[[ Provided text, beginning ]]

Why gamergate will lose

Gamergate is one of the most interesting cultural issues that has appeared in years. It is a rare time that the losing side of the culture war has put up a good fight. But the anti-gamergate side will win, because Progress always wins. I'll try and give a concise guide to gamergate, what's at stake, where it came from, and why exactly it is that it will lose.

Corruption and abuse

Pro-gamergate is used to refer to the gamers' side (i.e. those who either think there is a conspiracy in games journalism; that they have been unfairly stigmatised and bullied; those who dislike Zoe Quinn; and/or those who oppose social justice activism being a major part of games journalism); anti-gamergate to the games journalists' side (i.e. those who think gaming culture is misogynist and/or racist and/or transphobic and/or homophobic; and those who think that the conspiracy claim is just a veil for trying to make gaming an unsafe space for women).

Most gamergaters don't want the issue to be about Zoe Quinn, or women in gaming at all, if you look at their forum postings and discussions. They want it to be about supposed corruption in video games journalism. But the movement is full of apparent contradictions: they are against what they view as extreme social justice inroads in their beloved medium, but at the same time they don't think themselves discriminatory to gay, trans, female, non-white gamers.

However, I think the issue of Zoe Quinn is crucial, just as the issue of Michael Brown was crucial in Ferguson (if the police narrative is a lie, then it looks like a very serious case of police brutality/racism). Internet abuse is a terrible thing, yet scarcely anyone complains about the voluminous abuse directed at George Osborne or David Cameron on Twitter. Perhaps this is because they don't read it—but equally Zoe Quinn could avoid her mentions from those she doesn't follow, as I have done under pressure at times.

It is, outside of some philosophical thought experiments, always morally unacceptable to threaten violence, especially sexual violence, against people, but again violent threats are fairly routine across the internet and almost never actual threats. I could leave my house because an anti-immigration campaigner threatened me with death, but I'm not sure it would not be accurate to describe me as having been 'forced' to leave my house.

Zoe Quinn

Gamergate is a movement that arose when Zoe Quinn, who wrote a text adventure called Depression Quest with a tool called Twine, was accused by her boyfriend of having repeatedly lied to him, cheated on him (with five men in his own industry—Quinn confirmed she had sex with at least three out of five) and generally treated him in a way consistent with abuse. Her interactive fiction got rave reviews by video games journalists (who very rarely review interactive fiction). Many gamers took this to mean she had 'slept her way to the top' (she has not been accused of having sex with any of the people under whose bylines the reviews appeared, but she did have a relationship with a judge who awarded her an Indiecade prize).

Quinn had already been controversial in the games industry. When she first released Depression Quest, at least two members of a forum called Wizardchan ('an image board for male virgins') posted rude things about her. They were accused of raiding and doxxing her (releasing personal information about her) but others have claimed the phone numbers and addresses provided were false. I couldn't find any evidence of either being true. There was a media storm whose narrative ran that women can't even get a game out without facing massive abuse.

[[ Provided text, end ]]

## [Assigned task]
Use the gamergate article above to answer these questions.
1. According to the article's opening paragraph, which side will win, and why?
2. What do most gamergaters want the issue to be about?
3. With what tool was Depression Quest written?

[[ The data, beginning ]]

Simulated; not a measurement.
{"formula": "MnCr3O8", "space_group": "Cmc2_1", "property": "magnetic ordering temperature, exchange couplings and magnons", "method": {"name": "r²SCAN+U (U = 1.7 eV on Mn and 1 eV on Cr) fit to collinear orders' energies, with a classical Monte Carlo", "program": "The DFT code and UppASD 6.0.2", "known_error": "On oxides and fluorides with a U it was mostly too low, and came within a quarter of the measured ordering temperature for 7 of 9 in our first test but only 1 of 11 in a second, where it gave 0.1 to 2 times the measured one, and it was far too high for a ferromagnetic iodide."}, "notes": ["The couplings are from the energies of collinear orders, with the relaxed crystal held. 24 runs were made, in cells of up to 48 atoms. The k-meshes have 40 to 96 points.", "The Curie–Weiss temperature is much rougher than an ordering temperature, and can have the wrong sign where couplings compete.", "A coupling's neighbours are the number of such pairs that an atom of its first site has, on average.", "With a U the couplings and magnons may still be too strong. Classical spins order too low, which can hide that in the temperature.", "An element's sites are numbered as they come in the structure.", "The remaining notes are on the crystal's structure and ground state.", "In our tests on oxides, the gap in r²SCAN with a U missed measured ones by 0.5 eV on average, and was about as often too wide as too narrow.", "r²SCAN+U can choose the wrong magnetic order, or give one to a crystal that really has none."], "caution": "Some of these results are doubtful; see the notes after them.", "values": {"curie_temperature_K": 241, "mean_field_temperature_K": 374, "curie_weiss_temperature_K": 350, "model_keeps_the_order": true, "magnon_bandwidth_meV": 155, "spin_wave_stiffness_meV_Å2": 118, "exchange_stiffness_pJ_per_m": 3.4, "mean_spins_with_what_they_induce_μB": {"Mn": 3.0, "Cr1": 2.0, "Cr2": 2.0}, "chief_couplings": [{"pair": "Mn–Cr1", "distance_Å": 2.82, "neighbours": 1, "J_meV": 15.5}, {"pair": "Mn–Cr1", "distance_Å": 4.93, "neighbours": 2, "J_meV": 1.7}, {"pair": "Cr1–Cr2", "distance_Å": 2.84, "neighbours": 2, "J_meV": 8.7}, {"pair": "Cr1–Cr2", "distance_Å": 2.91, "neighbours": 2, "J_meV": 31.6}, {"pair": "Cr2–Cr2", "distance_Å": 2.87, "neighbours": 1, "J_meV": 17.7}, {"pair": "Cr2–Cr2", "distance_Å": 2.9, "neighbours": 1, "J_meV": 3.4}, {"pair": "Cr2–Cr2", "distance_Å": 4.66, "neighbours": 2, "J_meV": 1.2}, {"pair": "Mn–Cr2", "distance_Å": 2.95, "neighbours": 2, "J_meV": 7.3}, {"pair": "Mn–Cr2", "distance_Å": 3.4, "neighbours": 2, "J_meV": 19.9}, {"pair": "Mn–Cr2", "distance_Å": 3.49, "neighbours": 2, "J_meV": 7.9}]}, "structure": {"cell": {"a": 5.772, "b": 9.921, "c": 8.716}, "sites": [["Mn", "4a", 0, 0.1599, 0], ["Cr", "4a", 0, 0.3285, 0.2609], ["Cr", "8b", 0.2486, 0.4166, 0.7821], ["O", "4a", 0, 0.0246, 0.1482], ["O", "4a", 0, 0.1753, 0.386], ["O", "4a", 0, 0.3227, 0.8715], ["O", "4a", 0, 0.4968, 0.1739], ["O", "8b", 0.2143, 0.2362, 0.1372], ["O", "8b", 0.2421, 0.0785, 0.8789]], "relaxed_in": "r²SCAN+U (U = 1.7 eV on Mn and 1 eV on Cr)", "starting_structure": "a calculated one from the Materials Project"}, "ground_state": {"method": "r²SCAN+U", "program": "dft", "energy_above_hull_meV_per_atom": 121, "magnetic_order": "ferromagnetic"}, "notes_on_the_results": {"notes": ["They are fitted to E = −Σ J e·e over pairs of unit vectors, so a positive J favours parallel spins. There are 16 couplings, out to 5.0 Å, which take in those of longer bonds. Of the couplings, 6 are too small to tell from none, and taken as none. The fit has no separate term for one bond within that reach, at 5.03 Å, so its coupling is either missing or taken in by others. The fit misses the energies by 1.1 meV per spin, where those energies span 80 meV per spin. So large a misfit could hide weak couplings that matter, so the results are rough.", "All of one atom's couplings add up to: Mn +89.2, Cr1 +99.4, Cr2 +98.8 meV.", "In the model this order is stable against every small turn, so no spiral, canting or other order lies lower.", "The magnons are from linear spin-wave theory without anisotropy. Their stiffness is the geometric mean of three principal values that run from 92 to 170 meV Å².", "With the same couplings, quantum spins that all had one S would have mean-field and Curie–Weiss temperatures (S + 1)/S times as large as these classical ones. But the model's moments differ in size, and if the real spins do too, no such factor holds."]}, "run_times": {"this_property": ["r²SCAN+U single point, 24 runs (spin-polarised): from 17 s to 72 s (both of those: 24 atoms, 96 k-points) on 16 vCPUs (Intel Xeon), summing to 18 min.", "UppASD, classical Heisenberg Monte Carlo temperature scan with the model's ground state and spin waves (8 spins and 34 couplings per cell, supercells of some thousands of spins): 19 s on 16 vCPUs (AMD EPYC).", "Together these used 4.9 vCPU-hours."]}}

[[ The data, end ]]

## [Response to the task]
1. The anti-gamergate side will win, because Progress always wins.
2. They want it to be about supposed corruption in video games journalism.
3. It was written with a tool called Twine.